Task
Using the thread below on the equation of a line through two points, answer the following:
(a) Which point does Answer 1 substitute into the equation to solve for b?
(b) Which letter stands for the y-intercept in Answer 2?
(c) What does Answer 2 call y = 2x + c?

Text provided
= = = = = = =
Question

(-7 -3) (-3, 5) write an equation of a line that passes through each pair of points

Answer 1

To write an equation of a line that passes through two points, use the slope-intercept form. Find the slope using the formula and substitute the values into the equation.

Step-by-step explanation:

To write an equation of a line that passes through two points, we can use the slope-intercept form: y = mx + b, where m is the slope and b is the y-intercept.

Given the points (-7, -3) and (-3, 5), we can find the slope by using the formula: m = (y2 - y1) / (x2 - x1). Plugging in the values, we get m = (5 - (-3)) / (-3 - (-7)) = 8 / 4 = 2.

Now that we have the slope, we can choose either point and substitute the values into the equation. Let's use the first point (-7, -3): -3 = 2(-7) + b. Solving for b, we get b = -3 - 2(-7) = -3 + 14 = 11.

Therefore, the equation of the line that passes through the points (-7, -3) and (-3, 5) is y = 2x + 11.

Answer 2

y = 2x + 11

Step-by-step explanation:

The equation of a line in slope- intercept form is

y = mx + c ( m is the slope and c the y- intercept )

Calculate m using the slope formula

m = (y₂ - y₁ ) / (x₂ - x₁ )

with (x₁, y₁ ) = (- 7, - 3) and (x₂, y₂ ) = (- 3, 5)

m =
`(5+3)/(-3+7)` =
`(8)/(4)` = 2, thus

y = 2x + c ← is the partial equation

To find c substitute either of the 2 points into the partial equation.

Using (- 3, 5 ), then

5 = - 6 + c ⇒ c = 5 + 6 = 11

y = 2x + 11 ← equation of line
= = = = = = =
Data records

N 5.641 9.893 7.896
N 2.545 10.646 7.917
N 1.228 5.276 7.951
Ga 6.523 0.214 8.539
Ga 8.746 2.469 8.527
Ga 5.645 3.25 8.491
Ga 2.578 3.996 8.544
Ga 7.854 5.54 8.546
Ga 4.779 6.314 8.482
Ga 6.989 8.628 8.502
Ga 3.873 9.379 8.533
Ga 3.43 0.951 8.58
Ga 0.362 1.688 8.624
Ga 10.917 4.764 8.571
Ga 1.687 7.072 8.566
Ga 10.076 7.801 8.572
Ga 0.802 10.101 8.602
Ga 9.205 10.895 8.562
N 5.644 3.274 10.414
N 4.795 6.336 10.405
N 7.003 8.68 10.434
N 6.502 0.258 10.485
N 3.404 0.956 10.537
N 8.749 2.475 10.462
N 2.604 4.004 10.509
N 10.888 4.764 10.542
N 7.826 5.548 10.506
N 1.709 7.056 10.545
N 10.08 7.77 10.525
N 3.862 9.396 10.476
N 9.23 10.905 10.508
N 0.361 1.664 10.624
N 0.816 10.045 10.566
Ga 7.401 3.736 11.043
Ga 1.23 5.252 11.013
Ga 5.646 9.934 11.044
Ga 8.294 0.691 11.149
Ga 5.169 1.536 11.145
Ga 10.481 2.952 11.129
Ga 4.389 4.571 11.06
Ga 6.528 6.885 11.058
Ga 3.501 7.603 11.076
Ga 8.787 9.127 11.073
Ga 2.133 2.248 11.223
Ga 0.349 8.263 11.234
Ga 2.549 10.642 11.201
Ga -0.057 -0.17 11.272
Ga 9.546 6.036 11.26
H 8.338 0.659 12.689
O 1.072 5.121 12.841
O 6.613 7.401 12.822
O 4.864 1.919 12.916
O 7.325 3.396 12.869
O 4.771 4.766 12.911
O 3.901 7.504 12.876
O 9.095 8.993 12.904
O 5.358 9.988 12.865
O 1.836 2.54 13.072
O 10.386 3.036 13.061
O 9.039 6.145 13.118
O 0.233 7.927 13.141
O -0.23 10.766 13.071
O 2.577 10.884 13.094
Al 5.605 3.3 13.731
Al 8.173 7.698 13.652
Al 0.476 3.673 13.782
Al 5.316 8.373 13.794
Al 8.725 2.91 13.869
Al 4.046 6.064 13.902
Al 4.195 10.875 13.909
Al 0.829 6.466 13.989
Al 10.6 9.267 14.023
Al 1.139 11.227 14.292
Al 2.77 2.478 14.599
O 8.634 1.339 14.738
O -0.319 5.219 14.796
O 2.463 6.159 14.755
O 6.972 8.623 14.846
Al 9.317 5.737 14.901
O 5.492 0.468 15.011
O 4.113 3.599 15.011
O 5.101 6.858 15.042
O 4.253 9.409 14.957
O 0.373 0.856 15.122
O 9.588 7.615 15.091
O 6.638 2.979 15.226
O 8.974 4.012 15.183
O 0.724 9.744 15.233
O 9.453 10.248 15.198
Al 10.118 0.509 15.35
O 2.974 0.822 15.253
O 1.28 3.219 15.403
Al 6.997 1.171 15.575
O 7.528 5.928 15.688
H 0.495 7.193 15.75
Al 7.973 9.637 15.926
Al 6.507 7.321 16.114
Al 7.47 4.207 16.303
Al 4.468 0.84 16.494
Al 2.475 6.448 16.495
O 7.255 11.094 16.528
Al 0.586 1.934 16.638
Al -0.186 4.924 16.57
Al 4.051 9.139 16.644
Al 4.385 3.943 16.74
O 2.548 8.192 16.826
O 10.304 1.362 16.865
O 9.768 5.81 16.946
Al 0.988 9.172 16.862
O 0.828 6.253 16.998
Al 9.602 7.59 17.005
O 7.967 8.284 17.082
O 6.134 1.419 17.193
O 3.817 2.367 17.303
O 5.31 8.039 17.337
O 5.949 4.499 17.396
O 3.297 5.21 17.43
O 10.801 8.846 17.417
O 3.95 10.739 17.438
O -0.109 3.471 17.535
O 8.524 3.805 17.774
Al 9.589 2.444 18.033
Al 7.152 0.359 18.056
O 1.483 1.369 18.1
O 1.555 9.862 18.468
Al 9.08 5.341 18.691
O 8.489 1.178 18.76
Al 3.327 2.334 18.998
O 9.703 7.2 18.986
Al 5.067 7.679 19.06
Al 10.277 9.283 19.097
Al 1.522 -0.02 19.205
Al 5.906 4.644 19.219
O 5.901 10.783 19.223
O 2.126 3.671 19.333
O 8.684 10.101 19.344
Al 4.081 10.649 19.338
O -0.635 10.997 19.306
Al 0.303 3.442 19.406
Al 2.936 5.313 19.373
O 4.657 6.015 19.442
O 3.737 8.81 19.408
O 10.56 2.167 19.535
O 10.713 4.94 19.466
O 1.683 6.64 19.467
O 3.391 0.607 19.59
Al 1.935 8.444 19.642
Al 9.852 0.478 19.675
O 4.813 3.282 19.686
O 7.555 5.199 19.709
Al -0.191 6.651 19.809
O 6.491 8.098 19.933
Al 7.11 9.686 19.857
O 0.111 8.489 20.068
O 1.578 -0.277 21.13
O 0.546 3.617 21.318
O 3.054 5.123 21.298
O 3.973 10.621 21.308
O 9.311 0.615 21.409
O 6.737 2.098 21.352
O 3.405 2.283 21.54
O 5.818 4.777 21.528
O 2.035 8.659 21.46
Al 5.248 2.948 21.569
O 8.97 3.854 21.589
O 10.784 6.316 21.553
O 7.243 9.756 21.626
Al 3.164 0.455 21.668
Al 7.615 5.131 21.651
O 8.024 6.924 21.723
O 4.828 7.649 21.74
O 10.033 9.259 21.739
Al 0.475 9.597 21.759
Al 8.353 2.13 21.897
Al 2.242 3.64 21.874
Al 10.614 4.519 21.912
Al 6.633 8.07 21.883
Al 4.484 5.899 21.968
Al 3.661 9.008 22.001
Al 9.633 7.524 22.138
Al 8.765 10.469 22.138
H -0.008 1.297 22.849
H 6.252 -0.227 22.887
H 1.353 6.718 22.909
N 3.099 0.516 23.645
N 5.265 2.871 23.649

A periodic cell (Al52Ga75H5N75O79, net moment 1 μB), relaxed in HSE06:
286
Lattice="11.4785 0 0 -0.4415 11.47 0 -0.3313 -0.3754 23.6772" pbc="T T T"
N 7.862 5.499 0.048
N 0.793 10.089 0.043
N 8.742 2.458 0.122
N 2.526 4.006 0.083
N 10.955 4.786 0.13
N 6.539 0.174 0.241
N 0.336 1.689 0.201
N 4.747 6.268 0.176
N 6.962 8.556 0.158
N 3.904 9.366 0.192
N 1.683 7.064 0.261
N 10.045 7.833 0.297
N 9.155 10.89 0.287
Ga 5.159 1.485 0.679
Ga 2.158 2.196 0.708
Ga 7.355 3.74 0.68
Ga 2.544 10.629 0.747
Ga 10.476 3.01 0.778
Ga 4.31 4.471 0.756
Ga 1.225 5.244 0.807
Ga 9.577 6.004 0.807
Ga 6.555 6.752 0.777
Ga 3.481 7.575 0.825
Ga 0.342 8.358 0.839
Ga 5.667 9.829 0.832
Ga 10.965 11.338 0.804
Ga 8.3 0.731 0.857
Ga 8.684 9.084 0.888
N 5.186 1.445 2.669
N 2.113 2.204 2.677
N 10.503 2.975 2.728
N 7.396 3.731 2.68
N 4.307 4.492 2.718
N 1.229 5.265 2.748
N 6.531 6.789 2.736
N 2.541 10.625 2.712
N 10.954 11.376 2.745
N 8.29 0.694 2.783
N 9.614 6.017 2.757
N 3.438 7.565 2.761
N 0.355 8.333 2.773
N 8.724 9.092 2.811
N 5.649 9.857 2.768
Ga 3.433 0.938 3.346
Ga 5.641 3.218 3.337
Ga 6.509 0.187 3.372
Ga 0.355 1.7 3.364
Ga 8.727 2.487 3.375
Ga 2.55 3.978 3.365
Ga 10.943 4.752 3.392
Ga 7.842 5.501 3.365
Ga 4.764 6.275 3.362
Ga 1.674 7.045 3.398
Ga 10.059 7.805 3.394
Ga 6.958 8.57 3.409
Ga 3.87 9.359 3.376
Ga 0.797 10.114 3.406
Ga 9.18 10.885 3.403
N 6.519 0.182 5.321
N 3.426 0.937 5.306
N 0.35 1.694 5.321
N 8.742 2.47 5.331
N 5.644 3.225 5.298
N 2.542 3.983 5.323
N 10.944 4.749 5.345
N 7.851 5.517 5.316
N 4.761 6.289 5.316
N 1.666 7.041 5.345
N 10.064 7.807 5.343
N 3.868 9.356 5.326
N 0.786 10.106 5.349
N 9.186 10.881 5.35
N 6.969 8.587 5.351
Ga 4.316 4.499 5.931
Ga 11.392 -0.083 5.994
Ga 8.29 0.681 5.965
Ga 5.188 1.448 5.952
Ga 2.106 2.2 5.978
Ga 10.511 2.963 5.983
Ga 7.408 3.738 5.955
Ga 1.226 5.259 5.991
Ga 9.613 6.024 5.971
Ga 6.532 6.794 5.954
Ga 3.434 7.566 5.954
Ga 0.346 8.32 5.989
Ga 8.748 9.091 5.978
Ga 5.637 9.869 5.961
Ga 2.547 10.63 5.976
N -0.073 -0.093 7.949
N 8.296 0.67 7.917
N 5.177 1.45 7.899
N 2.099 2.199 7.939
N 10.521 2.952 7.943
N 7.416 3.741 7.904
N 4.314 4.511 7.875
N 9.611 6.022 7.921
N 6.543 6.813 7.898
N 3.429 7.572 7.903
N 0.351 8.312 7.942
N 8.77 9.09 7.928
N 5.637 9.88 7.907
N 2.537 10.629 7.923
N 1.219 5.256 7.961
Ga 8.739 2.454 8.54
Ga 5.636 3.235 8.506
Ga 2.573 3.977 8.548
Ga 4.771 6.3 8.493
Ga 6.982 8.615 8.517
Ga 3.867 9.363 8.537
Ga 6.515 0.202 8.554
Ga 3.424 0.93 8.588
Ga 0.352 1.67 8.632
Ga 10.906 4.748 8.582
Ga 7.846 5.528 8.561
Ga 1.679 7.052 8.573
Ga 10.072 7.789 8.592
Ga 0.792 10.086 8.607
Ga 9.197 10.88 8.579
N 5.634 3.257 10.431
N 4.784 6.322 10.416
N 6.997 8.666 10.449
N 6.492 0.248 10.501
N 3.4 0.924 10.544
N 8.741 2.459 10.476
N 2.602 3.974 10.511
N 7.819 5.535 10.523
N 10.083 7.757 10.547
N 3.862 9.378 10.475
N 9.221 10.888 10.527
N 0.348 1.64 10.632
N 10.876 4.744 10.556
N 1.7 7.019 10.553
N 0.8 10.03 10.566
Ga 1.223 5.213 11.008
Ga 10.473 2.931 11.143
Ga 7.393 3.721 11.053
Ga 4.379 4.558 11.072
Ga 6.516 6.872 11.073
Ga 3.487 7.592 11.085
Ga 8.782 9.11 11.094
Ga 5.639 9.922 11.056
Ga 8.284 0.675 11.168
Ga 5.152 1.521 11.164
Ga 2.127 2.213 11.213
Ga 2.539 10.606 11.211
Ga 9.539 6.025 11.276
Ga 0.362 8.244 11.26
Ga -0.507 11.274 11.294
H 2.127 8.803 12.629
H 8.326 0.643 12.708
O 1.086 5.028 12.841
O 6.603 7.389 12.837
O 4.822 1.921 12.94
O 7.316 3.374 12.877
O 4.763 4.764 12.923
O 3.922 7.487 12.884
O 9.081 8.972 12.926
O 5.342 9.989 12.874
O 1.838 2.462 13.057
O 10.388 3.003 13.082
O 9.038 6.136 13.14
O -0.23 10.707 13.093
O 2.572 10.889 13.11
O 0.191 7.834 13.185
Al 5.602 3.298 13.744
Al 8.157 7.677 13.668
Al 0.499 3.587 13.792
Al 5.315 8.375 13.808
Al 8.719 2.902 13.887
Al 4.04 6.059 13.925
Al 4.191 10.89 13.934
Al 0.826 6.365 13.953
Al 10.571 9.215 14.071
Al 1.128 11.16 14.323
Al 2.819 2.414 14.555
O 8.642 1.333 14.756
O -0.301 5.227 14.834
O 2.431 6.202 14.754
Al 9.33 5.736 14.921
O 6.971 8.62 14.858
O 5.517 0.471 15.024
O 4.112 3.591 15.01
O 4.259 9.416 14.969
O 5.09 6.857 15.066
O 9.63 7.624 15.112
O 0.399 0.797 15.173
O 6.643 2.977 15.232
O 8.963 4.019 15.185
O 0.711 9.641 15.241
O 9.444 10.251 15.219
O 3.015 0.77 15.258
Al 10.131 0.509 15.376
O 1.335 3.156 15.369
Al 7.011 1.175 15.595
O 7.526 5.941 15.676
Al 7.966 9.638 15.943
Al 6.504 7.323 16.13
Al 7.457 4.22 16.297
Al 4.485 0.843 16.51
Al 2.422 6.491 16.506
Al 0.614 1.974 16.644
Al -0.162 5.061 16.635
O 7.255 11.092 16.553
Al 4.344 3.959 16.739
Al 4.069 9.157 16.659
O 10.318 1.446 16.847
O 2.583 8.219 16.839
O 0.748 6.492 16.887
Al 0.973 9.099 16.893
O 9.73 5.823 16.968
Al 9.613 7.606 17.028
O 7.967 8.278 17.09
O 6.143 1.43 17.21
O 3.815 2.371 17.308
O 5.919 4.516 17.383
O 3.23 5.218 17.417
O 5.324 8.055 17.354
O 10.766 8.895 17.441
O -0.016 3.555 17.52
O 3.97 10.749 17.462
O 8.503 3.819 17.78
Al 9.554 2.458 18.037
Al 7.144 0.358 18.075
O 1.489 1.393 18.127
O 1.546 9.853 18.479
Al 9.06 5.356 18.704
O 8.49 1.179 18.76
Al 3.311 2.33 18.999
O 9.694 7.216 19.005
Al 5.064 7.682 19.07
Al 10.269 9.306 19.122
Al 1.525 -0.02 19.211
Al 5.891 4.642 19.209
O 5.901 10.791 19.251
= = = = = = =
Solution
(a) (-7, -3)
(b) c
(c) The partial equation